What do we believe about sacrifice?

Among the ancient literature are bits of propaganda by one group against another. Greek and Roman propagandists wrote some pretty disparaging things about Carthaginians. In fact some of the things claimed by the propagandists were dismissed as hyperbole like the claim that the Carthaginians sacrificed children to give thanks for favors from the gods. Except that there is now significant archeological, epigraphic and literary evidence that the Carthaginians did exactly that. They did kill their children, and from inscriptions that have been found they did so not just as an offering for future favors but also to fulfill a promise that had already been made. There is even evidence that they bought the children of poor people and raised them specifically for sacrifice. It was a brutal practice.

It isn’t just Carthage.

Human sacrifice and ritual killing was part of the Etruscan Culture. A famous mural has images of human sacrifice. Urns are carved with images of sacrifice.

During the Shang Dynasty, human sacrifice was important in China. The Celts practiced human sacrifice as part of their religious rituals. The Druids participated in and officiated at human sacrifices. In Ancient Hawaii, a luakini temple, or luakini heiau, was a Native Hawaiian sacred place where human and animal blood sacrifices were offered. Kauwa, the outcast or slave class, were often used as human sacrifices at the luakini heiau. They are believed to have been war captives, or the descendants of war captives.

The Mespoptamians, the Aztec, the Incas - they all practiced forms of human sacrifice.

#####

■ Questions on the material
1 > Using the sacrifice passage, answer yes or no to each statement below and quote the words from the passage that decide it. (a) The Carthaginians bought the children of poor people to raise for sacrifice. (b) The Kauwa are believed to have been priests who led sacrifices. (c) Etruscan urns are carved with images of sacrifice.
2 > According to the sacrifice passage, what was a luakini heiau?

#####

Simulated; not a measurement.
{"fragment": "SiBrN(CH3)2", "formula": "SiC2H6NBr", "face": "tetragonal MoSi₂(110)", "about": "Part of a network of reactions for the thermal atomic layer deposition of MoSi2 on itself. The slab was cut from the crystal at rev-vdW-DF2's lattice (a = 3.215, c = 7.867 Å), and is 6.8 Å thick, with its lowest 50% of atoms held and Mo and Si outermost. In rev-vdW-DF2 its surface energy is 8% above that of the lowest face that was tried, (112), at chemical potentials midway between those of the film's equilibria with its two neighbouring solids. In rev-vdW-DF2's tests of this slab with Cl, CO and an adatom, a finer k-mesh than the energies' moved an energy of adsorption by up to 0.005 eV (0.2%), a wider cell (where the site was the same) by 0.007 eV (0.3%), and more held layers by 0.04 eV (2.1%), where the percentages are of those energies' mean size. The film is taken to be this form of the crystal, though it may grow in another, or be amorphous.", "method": "Plane-wave PAW DFT. rev-vdW-DF2 made the structures and vibrations, from starts that learned potentials proposed, and r²SCAN+rVV10, optB88-vdW and RPBE are single points on those structures. optB88-vdW is close kin to rev-vdW-DF2, so their agreement shows little, and RPBE has no dispersion, so it binds large fragments too weakly. A star marks what is adsorbed. Each fragment is alone in its cell on a clean face, where a film that grows is crowded and rough. Energies are electronic, with no zero-point energy unless they say so. The slab is Mo28Si56, with its lowest 42 atoms held, in a cell of 1.25 nm² by 25 Å, with a dipole correction. Its k-mesh is 2×2 shifted for structures and 3×3 for energies, which are extrapolated from a Gaussian smearing of 0.2 eV. Each energy had a search for lower electronic states. rev-vdW-DF2's also tested for a magnet, and the other methods have spin only where it found one. Free molecules and solids were relaxed in rev-vdW-DF2 too, in cells and meshes of their own, and each method has one cutoff for them and the slab. Atoms count as bonded within 1.22 times the sum of their covalent radii plus 0.1 Å, and hollows of different stacking aren't told apart.", "search": "The learned potential PET-MAD relaxed 112 starts, which were made by docking it at random sites. It then tried 96 changes to the lowest. Another learned potential relaxed 144 more starts. DFT relaxed 5 of the proposed structures.", "known_errors": ["Against 9 binding energies of H, O and small molecules on Ru, Rh and Ir, derived from measurements, the mean absolute error was 0.33 eV (29% of the mean size) in rev-vdW-DF2, 0.49 (43%) in r²SCAN+rVV10, 0.33 (29%) in optB88-vdW and 0.29 (25%) in RPBE. In rev-vdW-DF2, all of them were too strong. RPBE's error is mostly that of NH₃ and two alkanes, which it binds too weakly or not at all. In rev-vdW-DF2, 7 differences between them of over 0.2 eV (0.61 on average) were 25% off, and 100% had the right sign. So rev-vdW-DF2 missed our pass mark (0.2 eV and 25%, with differences under 50% off and 85% right in sign). Trends between faces are barely tested. No measured case had a halogen, a precursor or a large ligand, or was on Mo or a compound.", "A random 75 early fragments were searched again, about three times as hard and from another seed. In rev-vdW-DF2 that found a state over 0.1 eV lower (3% of a mean formation energy) in 6 of them, by at most 0.8 eV. The larger ones among them had had about 50 to 65 starts on PET-MAD, where later ones have 112."], "first_starts_that_became_something_else_on_PET-MAD": {"SiN(CH3)2* + Br*": 35}, "formation_energy_eV": {"reaction": "2 CH4(g) + NH3(g) + SiH4(g) + HBr(g) → SiBrN(CH3)2* + 5 H2(g)", "rev-vdW-DF2": -0.94, "r²SCAN+rVV10": -0.82, "optB88-vdW": -0.96, "RPBE": 0.8, "range": "1.76 eV, 200% of their mean size (0.14 eV without RPBE)", "signs": "differ"}, "in_rev-vdW-DF2": {"bonded": "N to 1 Mo; Si to 2 Mo and 2 Si", "bonds_to_the_slab_Å": {"N5–Mo(s)": [2.39], "Si10–Si(s)": [2.28, 2.29], "Si10–Mo(s)": [2.85, 3.1]}, "own_bonds_Å": {"C1–N5": 1.48, "N5–C6": 1.48, "N5–Si10": 1.82, "Si10–Br11": 2.29}, "bader_charge_e": -0.33, "bader_charges_e": {"C1": 0.3, "N5": -1.36, "C6": 0.3, "Si10": 1.01, "Br11": -0.66}, "work_function_eV": {"clean": 4.45, "with_it": 4.29}, "d_band_centre_of_the_bonded_atoms_when_clean_eV": -0.11, "largest_move_of_a_slab_atom_Å": 0.18, "wavenumbers_cm-1": "30 36 88 94 158 177 190 235 280 297 346 348 433 473 592 901 1010 1073 1106 1133 1209 1381 1406 1414 1432 1433 1447 2906 2908 2971 2973 2992 2994", "poses_and_their_eV_above_it_on_the_structures_mesh": [["N to 1 Mo; Si to 2 Mo and 2 Si", 0.0], ["N to 1 Mo; Si to 2 Mo and 2 Si; Br to 1 Mo", 0.02], ["Si to 1 Mo and 1 Si; Br to 1 Mo", 0.26], ["N to 1 Mo; Si to 2 Mo and 2 Si; Br to 1 Mo", 0.32]], "structure_Å": "C1 0.00 0.00 3.07; H2 0.04 0.37 4.11; H3 0.96 0.22 2.59; H4 -0.15 -1.09 3.08; N5 -1.10 0.65 2.33; C6 -2.36 0.45 3.08; H7 -3.19 1.00 2.60; H8 -2.62 -0.62 3.09; H9 -2.26 0.81 4.12; Si10 -0.78 2.35 1.80; Br11 -0.54 3.61 3.70; Mo(s) -1.20 0.19 -0.01; Si(s) 0.67 2.25 0.04; Si(s) -2.17 2.79 0.03; Mo(s) -0.31 4.78 -0.08"}, "run_times": ["a search for a fragment's poses with the learned potential PET-MAD (95 atoms): 1,219 s on 16 vCPUs (Intel Xeon).", "relaxations with a learned potential, and not DFT (95 atoms): 26 s on one shared H100.", "rev-vdW-DF2 relaxation of a slab, 6 runs (84 to 95 atoms): 23 to 435 s each on 16 vCPUs (AMD EPYC, Intel Xeon).", "rev-vdW-DF2 single point on a slab, with a search for lower electronic states, 4 runs (84 to 95 atoms): 23 to 340 s each on 16 vCPUs (AMD EPYC).", "r²SCAN+rVV10 single point on a slab, with a search for lower electronic states, 2 runs (84 to 95 atoms): 89 to 141 s each on 16 vCPUs (AMD EPYC).", "optB88-vdW single point on a slab, with a search for lower electronic states, 2 runs (84 to 95 atoms): 34 to 83 s each on 16 vCPUs (AMD EPYC, Intel Xeon).", "RPBE single point on a slab, with a search for lower electronic states, 2 runs (84 to 95 atoms): 37 to 41 s each on 16 vCPUs (AMD EPYC).", "rev-vdW-DF2 force constants of an adsorbate by finite differences in the DFT code, 2 runs (95 atoms): 513 to 678 s each on 16 vCPUs (AMD EPYC)."]}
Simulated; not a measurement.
{"formula": "Sr3O(OH)4", "space_group": "P-3m1", "property": "orbital make-up of the electronic states", "method": {"name": "r²SCAN+rVV10, with Löwdin's projections of the states", "program": "our DFT code", "known_error": "In our tests on 61 crystals, our DFT code and VASP agreed within 0.05 eV on a centre and 1 point on a share nine times in ten, but another choice of orbitals often changes a share by 10 to 60% of itself, and typically moves a centre by 0.1 eV, or by 0.3 for an early metal's d and 0.7 for a metal's p."}, "notes": ["Our DFT code projects the states on free atoms' orbitals, made orthogonal by Löwdin's method, and our own script averages over energy, so counts and shares are approximate.", "A shell's centre is the mean energy of the middle 80% of its filled states, over all its element's atoms, and its marks are the means around their 10% and 90% points. Its count includes its share of the bonds, so a formally empty shell has one too.", "What a shell has below the lowest energy that is counted, as in the 2s bands of N, O and F, is left out, so its count can be short.", "Energies are from the valence-band top, and states are counted down to −12 eV. A shell may have gaps between its marks, so its centre is a mean and needn't be a level. Weight in a distant band can pull a mark far out, and the centre too.", "The shares of the highest filled and the lowest empty state are means over any states that are degenerate with them. Those within 0.3 eV can differ, since a flatter band nearby can outweigh that state.", "The empty d shell of Sr is projected on for the shares, and not for the counts.", "The d shell of Sr is wide enough to take in part of the neighbours' states, so its weight in the filled states can be too high.", "The remaining notes are on the crystal's structure and ground state.", "The gap in r²SCAN+rVV10 is typically 20 to 30% too narrow, by our tests."], "caution": "Some of these results are doubtful; see the notes after them.", "values": {"filled_shells": {"O 2p": {"electrons_per_atom": 5.2, "centre_eV": -1.78, "lower_mark_eV": -5.1, "upper_mark_eV": -0.2}, "H 1s": {"electrons_per_atom": 0.3, "centre_eV": -5.1, "lower_mark_eV": -5.5, "upper_mark_eV": -4.7}}, "shares_within_0.3_eV_of_the_valence_band_top_percent": {"O 2p": 88, "Sr 4d": 9, "the rest": 3}, "shares_within_0.3_eV_of_the_conduction_band_bottom_percent": {"H 1s": 12, "O 2p": 7, "Sr 4d": 5, "the rest": 75}, "shares_of_the_highest_filled_state_percent": {"O 2p": 93, "Sr 4d": 5, "the rest": 2}, "shares_of_the_lowest_empty_state_percent": {"H 1s": 12, "Sr 4d": 5, "O 2p": 4, "the rest": 79}}, "structure": {"cell": {"a": 3.771, "c": 13.155}, "sites": [["Sr", "1a", 0, 0, 0], ["Sr", "2d", "1/3", "2/3", 0.3889], ["O", "1b", 0, 0, 0.5], ["O", "2d", "1/3", "2/3", 0.0927], ["O", "2d", "1/3", "2/3", 0.7048], ["H", "2d", "1/3", "2/3", 0.1657], ["H", "2d", "1/3", "2/3", 0.7781]], "relaxed_in": "r²SCAN+rVV10", "starting_structure": "a calculated one, made by putting other elements into a structure from the Materials Project or the Crystallography Open Database and relaxing it with the learned potential PET-OMat"}, "ground_state": {"method": "r²SCAN+rVV10", "program": "our DFT code", "energy_above_hull_meV_per_atom": 40, "magnetic_order": "none"}, "notes_on_the_results": {"notes": ["The rest of the states lies in shells that aren't named, such as most elements' outer s, or in no orbital, as between the atoms. At the conduction-band bottom it is so large that the named shells are a poor description. Most metals' empty p shells aren't projected on, so their neighbours' counts and shares take in part of that weight."]}, "run_times": {"this_property": ["Our DFT code, r²SCAN+rVV10 single point with density of states, 2 runs (12 atoms, 192 k-points, 1,445-point k-mesh for the density of states): 11 to 12 s each on 16 vCPUs (Intel Xeon).", "Of these, the runs added for the analysis of the shells (methods run: r²SCAN+rVV10) used 2.9 vCPU-minutes.", "Of these, the runs added for the analysis of the band edges (methods run: r²SCAN+rVV10) used 3.2 vCPU-minutes.", "A calculation may also rest on runs that weren't added for it."]}}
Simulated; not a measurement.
{"formula": "MgAgAl3", "space_group": "P-1", "property": "optical response and colour of a metal", "method": {"name": "r²SCAN", "program": "dft", "known_error": "In our tests on 21 metals, its reflectance near 633 nm missed the measured one by 4 percentage points in the median, but by 19 to 28 in copper, TiN and AuAl₂, and in an earlier test by 38 in VN."}, "notes": ["The spectrum is that of independent particles, without local fields or spin–orbit coupling. The free electrons' damping isn't calculated, but taken as 0.1 eV. The transitions between bands are smeared by 0.1 eV, and their lifetimes, which would smooth peaks and dips, are left out.", "A reflectance is a flat surface's at normal incidence, and the colour is that of its mirror reflection in daylight. They and ε are means over polarisations. The film is free-standing and has that mean ε, and the sunlight is AM1.5G. The sphere is far smaller than the wavelength, and a value for a range is a mean over photon energy.", "r²SCAN puts the filled d bands of Ag too high, so any transitions from them begin too low, in a true metal by some tenths of an eV.", "The lowest plasmon is taken as the first energy at which ε₁ rises through zero with an ε₂ under 2, or under 5 if that zero is sharp. The strongest peak of energy loss can lie far higher. Over 8 eV ε₁ often grazes zero, so the plasmon can be many eV wide, and another zero could have counted. Its energy hasn't been tested against measurement.", "The remaining notes are on the crystal's structure and ground state.", "The crystal's structure is within 0.1 Å of space group C2/m."], "caution": "The crystal's structure or ground state is in some doubt; see the notes after the results.", "structure": {"cell": {"a": 5.425, "b": 5.336, "c": 6.94, "alpha": 75.75, "beta": 66.99, "gamma": 89.79}, "sites": [["Mg", "2i", 0.4279, 0.2139, 0.1451], ["Ag", "1a", 0, 0, 0], ["Ag", "1c", 0, 0.5, 0], ["Al", "2i", 0.1059, 0.6629, 0.3064], ["Al", "2i", 0.1986, 0.8829, 0.6001], ["Al", "2i", 0.4107, 0.3357, 0.6931]], "relaxed_in": "r²SCAN", "starting_structure": "a calculated one from the Alexandria database"}, "values": {"unscreened_plasma_energy_of_free_electrons_eV": 6.62, "least_unscreened_plasma_energy_over_polarisations_eV": 5.58, "polarisation_of_plasmon_and_onset": "in the direction in which the crystal conducts best", "lowest_plasmon_eV": 13.92, "interband_onset_eV": null, "reflectance_percent": {"450 nm": 81, "550 nm": 80, "633 nm": 80, "650 nm": 80}, "permittivity_at_633_nm": {"ε1": -30, "ε2": 29}, "interband_ε2": {"0.5 eV": 153, "0.75 eV": 98, "1 eV": 68, "1.25 eV": 55, "1.5 eV": 43, "2 eV": 27, "3 eV": 10, "5 eV": 2.0}, "plasmonic_quality_−ε1/ε2_at_633_nm": 1.0, "colour_CIELAB": {"L*": 92, "a*": 0, "b*": -1, "C*": 1}, "sunlight_absorbed_by_an_opaque_piece_percent": 19, "daylight_through_a_10_nm_film_percent": 12, "width_of_hyperbolic_range_eV": 0.0, "absorption_of_a_small_sphere_in_water_um2_per_um3": {"400 to 700 nm": 6.3, "700 to 1350 nm": 1.8}, "mean_interband_ε2_from_800_to_2500_nm": 78}, "ground_state": {"method": "r²SCAN", "program": "dft", "energy_above_hull_meV_per_atom": 109, "magnetic_order": "none"}, "notes_on_the_results": {"notes": ["The free electrons' plasma energy is 6.62 eV (7.3 at 24° from b, 6.9 at 4° from a and 5.6 at 45° from c). The plasmon is given for light polarised in the direction in which the crystal conducts best. With the transitions between bands, the lowest plasmon lies at 13.92 eV, where that polarisation's ε₁ rises through zero and ε₂, with the free electrons' part, is 0.49.", "For light polarised in the direction in which the crystal conducts best, the ε₂ of the transitions between bands is already over 1 at 0.3 eV, the lowest energy that is looked at, so no onset is given. A clear window, in which it stays under 1 just above the plasmon, is looked for only where the plasmon lies under 5 eV.", "At 633 nm, depending on the polarisation, the reflectance runs from 74 to 84%, a contrast of 9 points by the unrounded values.", "The absorption of a small sphere of it in water has no strong, clear peak between 0.5 and 5 eV, but rises to 100 μm² per μm³ by 5 eV. The sphere's plasmon needs ε₁ near −3.5 and a small ε₂.", "The remaining notes are on the crystal's structure and ground state.", "The crystal's relaxation moved far from the starting structure.", "Another structure of this formula, one built by analogy with a form of SrAgAl₃, in space group I4mm, lies 24 meV per atom below the crystal."]}, "run_times": {"this_property": ["r²SCAN single point with independent-particle optics (10 atoms, 336 k-points, 168-point k-mesh for the optics, 93 bands, k·p interpolation between the k-points): 55 s on 16 vCPUs (Intel Xeon)."]}}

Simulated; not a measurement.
{"formula": "EuPtSb", "space_group": "Pnma", "property": "orbital make-up of the electronic states", "method": {"name": "r²SCAN, with Löwdin's projections of the states", "program": "our DFT code", "known_error": "In our tests on 61 crystals, our DFT code and VASP agreed within 0.05 eV on a centre and 1 point on a share nine times in ten, but another choice of orbitals often changes a share by 10 to 60% of itself, and typically moves a centre by 0.1 eV, or by 0.3 for an early metal's d and 0.7 for a metal's p."}, "notes": ["Our DFT code projects the states on free atoms' orbitals, made orthogonal by Löwdin's method, and our own script averages over energy, so counts and shares are approximate.", "A shell's centre is the mean energy of the middle 80% of its filled states, over all its element's atoms, and its marks are the means around their 10% and 90% points. Its count includes its share of the bonds, so a formally empty shell has one too.", "Energies are from the Fermi level, and states are counted down to −12 eV, or −17 for Eu 5d, Sb 5s and Sb 5p. A shell may have gaps between its marks, so its centre is a mean and needn't be a level. Weight in a distant band can pull a mark far out, and the centre too.", "Densities of states are of both spins, and are converged to about 5%, except beside narrow peaks and in dips. Those at the Fermi level are averaged over about 0.1 eV, so beside a steep edge they take in its tail.", "The rest of the states lies in shells that aren't named, such as most elements' outer s, or in no orbital, as between the atoms. Most metals' empty p shells aren't projected on, so their neighbours' counts and shares take in part of that weight.", "The d shell of Eu is wide enough to take in part of the neighbours' states, so its weight in the filled states and at the Fermi level can be too high.", "These states are calculated without spin–orbit coupling, which would split Eu 4f, Pt 5d and Sb 5p.", "The remaining notes are on the crystal's structure and ground state.", "r²SCAN puts Eu's filled 4f levels too high, which narrows the gap of a compound of divalent Eu or closes it, and its volume can be 5% too small. It also binds trivalent Eu too weakly, by about 0.6 eV for each Eu atom beyond its usual error, in our test against measurement.", "r²SCAN can choose the wrong magnetic order in a metal."], "caution": "The crystal's structure or ground state is in some doubt; see the notes after the results.", "values": {"filled_shells": {"Eu 5d": {"electrons_per_atom": 1.8, "centre_eV": null, "lower_mark_eV": null, "upper_mark_eV": -0.5}, "Eu 4f": {"electrons_per_atom": 6.8, "centre_eV": -0.34, "lower_mark_eV": -0.6, "upper_mark_eV": -0.2}, "Pt 5d": {"electrons_per_atom": 9.1, "centre_eV": -3.25, "lower_mark_eV": -4.7, "upper_mark_eV": -1.6}, "Sb 5s": {"electrons_per_atom": 1.5, "centre_eV": -9.96, "lower_mark_eV": -10.8, "upper_mark_eV": -5.2}, "Sb 5p": {"electrons_per_atom": 3.4, "centre_eV": -3.39, "lower_mark_eV": -5.6, "upper_mark_eV": -0.7}}, "states_at_the_fermi_level_per_eV_per_atom": 0.76, "mean_states_per_eV_per_atom_in_ranges_from_the_fermi_level": {"−1.5 to 0 eV": 2.04, "−0.3 to 0 eV": 3.26, "0 to 0.3 eV": 0.5, "0 to 1.5 eV": 0.34}, "shares_at_the_fermi_level_percent": {"Eu 4f": 51, "Sb 5p": 17, "Eu 5d": 14, "Pt 5d": 13, "Sb 5s": 1, "the rest": 4}, "states_at_the_fermi_level_per_eV_per_atom_of_its_element": {"Eu 5d": 0.31, "Eu 4f": 1.17, "Pt 5d": 0.29, "Sb 5s": 0.029, "Sb 5p": 0.38}}, "structure": {"cell": {"a": 7.583, "b": 4.659, "c": 7.94}, "sites": [["Eu", "4c", 0.0089, 0.25, 0.1977], ["Pt", "4c", 0.3041, 0.25, 0.9156], ["Sb", "4c", 0.1861, 0.25, 0.5907]], "relaxed_in": "r²SCAN", "starting_structure": "a calculated one from the Materials Project"}, "ground_state": {"method": "r²SCAN", "program": "our DFT code", "energy_above_hull_meV_per_atom": 0, "magnetic_order": "antiferromagnetic"}, "notes_on_the_results": {"notes": ["Part of Eu 5d lies far down, among the s bands, which pull its lower mark down to −9.0 eV, and can pull its centre too, which comes out at −3.23 eV, so neither is given as a value.", "Within 1.5 eV of the Fermi level the density of states, per eV and atom and averaged over about 0.1 eV, is highest (6.96) at −0.30 eV. It stays above half of that from −0.53 to −0.18 eV. Within 1.5 eV of the Fermi level it is lowest (0.13) at +1.05 eV.", "The remaining notes are on the crystal's structure and ground state.", "Only estimates put some other structures of this formula higher, so one may still be lower. They rest on stored DFT results in our DFT code's r²SCAN.", "Spin–orbit coupling takes the ground state's density of states at the Fermi level from 0.76 to 1.12 per eV per atom. So large a change may come from a sharp peak, and is then unreliable."]}, "run_times": {"this_property": ["Our DFT code, r²SCAN single point with density of states (24 atoms, 128 k-points, 504-point k-mesh for the density of states, spin-polarised): 8.6 min on 16 vCPUs (AMD EPYC)."]}}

#####

■ List of answers
1 >
(a) Yes: "they bought the children of poor people and raised them specifically for sacrifice"
(b) No: "They are believed to have been war captives, or the descendants of war captives."
(c) Yes: "Urns are carved with images of sacrifice."

2 > A Native Hawaiian sacred place where human and animal blood sacrifices were offered.